I can't exactly sleep at night and when I do I wake up at odd morning hours from dreams of my mistakes and the consequences I have avoided. I can never escape them, I still dream of mistakes I made over two years ago yet never came to grips with. It is a bit pathetic that I still have no desire to face the repercussions of my actions so long ago.
"....I so hate consequences, running from you was one of my best defences..."
I am not sure obvious my avoidance to consequences is, so far only one person has ever noticed, and I ran from any one else that would. I am out of breath now, there really is not much more I can do about that.
"...after all my alibis are deserted..."
Alibis I have hundreds of them, alibi is just a more entrecôte way of saying excuse. My alibis have run out, I have gotten to a point where not thinking about my actions is not just effecting me nor a reason for avoidance.
"....God don't make me face up to this..."
I am religious and I do feel that God tries to get me to face my consequences, I still keep resisting.

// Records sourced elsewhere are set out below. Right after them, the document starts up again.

First-principles data

compound & space group & case & theory & remark & specific surface energy [J/m^2] \\
\hline
RuB(10-10) & P6$_{3}$/mmc & 12.3 Å film & SG4 & doubtful: it includes the strain energy of another functional's geometry & 2.5 \\
Sr$_{2}$Sc$_{2}$Bi$_{2}$S(100) & I4/mmm & 7.3 Å film & r2SCAN meta-GGA & - & 0.6 \\
IrB$_{2}$(100) & Pmmn & 7.8 Å film & r2SCAN meta-GGA & - & 1.9 \\
CaNi$_{2}$O$_{5}$(100) & Pmmn & 7.2 Å film & vdW-DF2 & doubtful: it includes the strain energy of another functional's geometry & 0.6 \\
AgCuGeSe$_{3}$(010) & Cc & 12.1 Å film & r2SCAN+D3(BJ) & doubtful: it includes the strain energy of another functional's geometry & 0.5 \\
Ca2PbSnO6 & P21/c & (010) surface, 8.7 Å film & SevenNet-0+D3(BJ) (machine-learned potential) & - & 1.3 \\
HfZrCoNi(110) & Amm2 & 5.0 Å film & vdW-DF2 & doubtful: it includes the strain energy of another functional's geometry & 1.6 \\
LaCuRhGe$_{2}$(100) & I-4m2 & 8.4 Å film & r2SCAN meta-GGA & - & 1.2 \\
ZnIn$_{8}$(101) & I4/mmm & 8.2 Å film & DFT-LDA & doubtful: it includes the strain energy of another functional's geometry & 0.5 \\
Mo2C & Pbcn & (110) surface, 3.7 Å film & SevenNet-l3i5 (machine-learned potential) & - & 2.8 \\
Sr$_{3}$PdSn$_{3}$Bi$_{2}$(10-10) & P-62m & 21.2 Å film & BEEF-vdW & doubtful: it includes the strain energy of another functional's geometry & 0.4 \\
ScZrIrAg & F-43m & (110) surface, 4.7 Å film & HSE06 hybrid DFT & doubtful: it includes the strain energy of another functional's geometry & 1.3 \\
BaPd$_{2}$GaSb(100) & P4/nmm & 6.9 Å film & HSE06 hybrid DFT & doubtful: it includes the strain energy of another functional's geometry & 0.8 \\
BaCdOPo(11-20) & P6$_{3}$mc & 11.1 Å film & r2SCAN meta-GGA & - & 0.3 \\
TiV$_{5}$(100) & Cmmm & 6.5 Å film & PET-OMat-S (machine-learned potential) & - & 2.1 \\
Ca3Zn & Pnma & (100) surface, 7.9 Å film & DFT-LDA & doubtful: it includes the strain energy of another functional's geometry & 0.7 \\
Pt$_{2}$CuGa(100) & I4/mmm & 4.0 Å film & HISS+SOC & doubtful: it includes the strain energy of another functional's geometry & 1.8 \\
MgBe$_{2}$Te$_{3}$(010) & Cc & 18.9 Å film & HSE06 hybrid DFT & - & 0.4 \\
CrCo5Al4 & P4/mmm & (110) surface, 8.0 Å film & MACE-MPA-0 (machine-learned potential) & - & 2.0 \\
Rh$_{2}$ZnIn$_{5}$(001) & P4$_{2}$/m & 3.6 Å film & r2SCAN+rVV10 & - & 1.4 \\
Al$_{6}$PAs$_{5}$(010) & Cm & 12.0 Å film & DFT-LDA & doubtful: it includes the strain energy of another functional's geometry & 0.9 \\
La6GaSb2 & P-62m & (10-10) surface, 14.7 Å film & HISS & doubtful: it includes the strain energy of another functional's geometry & 0.7 \\
ScTeSe & Cmcm & (010) surface, 7.2 Å film & r2SCAN meta-GGA & - & 0.7 \\
MgIr$_{2}$O$_{6}$(001) & P4$_{2}$/mnm & 18.5 Å film & vdW-DF3-opt1 & doubtful: it includes the strain energy of another functional's geometry & 2.7 \\
Hf3P & I-4 & (110) surface, 15.0 Å film & optB88-vdW & doubtful: it includes the strain energy of another functional's geometry & 2.0 \\
Mn$_{4}$AuC$_{2}$As(11-20) & P-6m2 & 7.4 Å film & HSE12s & doubtful: it includes the strain energy of another functional's geometry & 0.7 \\
Cs4TlCl5 & I4 & (110) surface, 7.6 Å film & r2SCAN meta-GGA & - & 0.2 \\
CoCu4Al5 & C2/m & (010) surface, 4.0 Å film & HSE06 hybrid DFT & doubtful: it includes the strain energy of another functional's geometry & 1.3 \\
HfS2 & Fd-3m & (001) surface, 5.1 Å film & r2SCAN meta-GGA & - & 0.6 \\
perovskite LuGaO3 & Pnma & (001) surface, 10.3 Å film & r2SCAN meta-GGA & - & 1.7 \\
Co$_{2}$Cu$_{5}$(100) & C2/m & 12.3 Å film & HSE06 hybrid DFT & doubtful: it includes the strain energy of another functional's geometry & 1.4 \\
CrRh$_{2}$(010) & Cmcm & 13.7 Å film & DFT-LDA & - & 3.4 \\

"....I know that I let you down..."
I let down people close to me, and I continued to try and avoid the consequences by not acknowledging that anything happened this has caused me many problems in my relationship. I will do something very fucked up and then when push comes to shove I'm off in my own little world mentally flipping over the repercussions. I would constantly say I am a shitty girlfriend because of that. I do things then ignore that not only that my actions effected someone else but I refuse to take any blame for it at all. Even when I am completely at fault I pretend I have no idea what is going on or why. I'm supposed to have stopped this by now. Each time I repeat my past mistakes I let someone down even more.
I thought at one point I could do what I wanted and not deal with anything that could go wrong, I ended up being very depressed and hating myself a lot because I couldn't stand how bad I started to feel because of the lack of responsibility I was taking on for everything.
My resistance was much once stronger
Resistance does not always mean a positive thing, that you can hold your ground, never give up and pull away from all those had things in life. Sometimes resistance represents those things that you should be doing but refuse to do for frivolous reasons.
When that resistance becomes a hindrance to your improvement and moving on the meaning changes. It is no longer that force that kept you out and protected you, it is now what holds you back....
"...If my heart says I'm sorry can we leave it at that?.."
This was not part of the original cluster of excerpts because it is a standalone that I do so often it is how I can say this song describes my life.
If my heart says I'm sorry the. I don't have to utter the words. It is a silent apology that passes the blame onto someone else all to avoid taking it myself.
I no longer want to be and will have resistance, I need to take responsibility for my actions and behaviour. I would prefer that my life reflect " who I am hates who I've been"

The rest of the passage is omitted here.